STORM ON THE ISLAND
Storm on the Island - Context
Seamus Heaney (1939 - 2013)
Seamus Heaney was an Irish poet, playwright and translator. He received the 1995 Nobel Prize in Literature. Among his best-known works is Death of a Naturalist (1966), his first major published volume.
Ireland has been caught up in conflict for many centuries. Invaded by the Vikings and then the Normans it was then ruled by Britain until the war of Independence in 1921.
Since then the North of Ireland has remained part of the United Kingdom while the rest of Ireland has been an independent state. This has created further conflict and civil war, known as the Troubles. (Especially from 1968-1998)
Heaney's poetry is often about the countryside, recalling his childhood in Northern Ireland. This poem describes the experience of being on an island during a storm. However, on another level it could be an extended metaphor for the troubles in Northern Ireland.
Storm on the Island - Analysis
We are prepared: we build our houses squat
The poem opens with the first person plural pronoun showing that the islanders work as one against the elements.

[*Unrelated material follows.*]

Computed values

Task: estimate the transition-state theory on optB88-vdW//r2SCAN+rVV10 (no better than guessing on published processes) result for the initial uptake of tricarbonyl(trimethylenemethane)ruthenium with no inhibitor on bare Ru(0001) versus amorphous TiO2 with 4.1 OH per nm² (precursor at 10 Pa) (remark: r2SCAN+rVV10 missed its lab check on sticking probabilities; first steps on ideal surfaces, not a film's selectivity; one patch of a glass that a learned potential made; this approach missed its lab check on selectivity; uptake on Ru(0001) may be too high).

Suggestion that they have experienced extreme weather before.
Spits like a tame cat turned savage.
The simile described the suddenness of the transformation of the calm sea into a destructive force and includes onomatopoeia.
Strange, it is a huge nothing that we fear.
The final line is a paradox in that the islanders seems to dear nothing, bit of course it s is that the wind is invisible, until its effects are seen. The nothingnesss might connote death.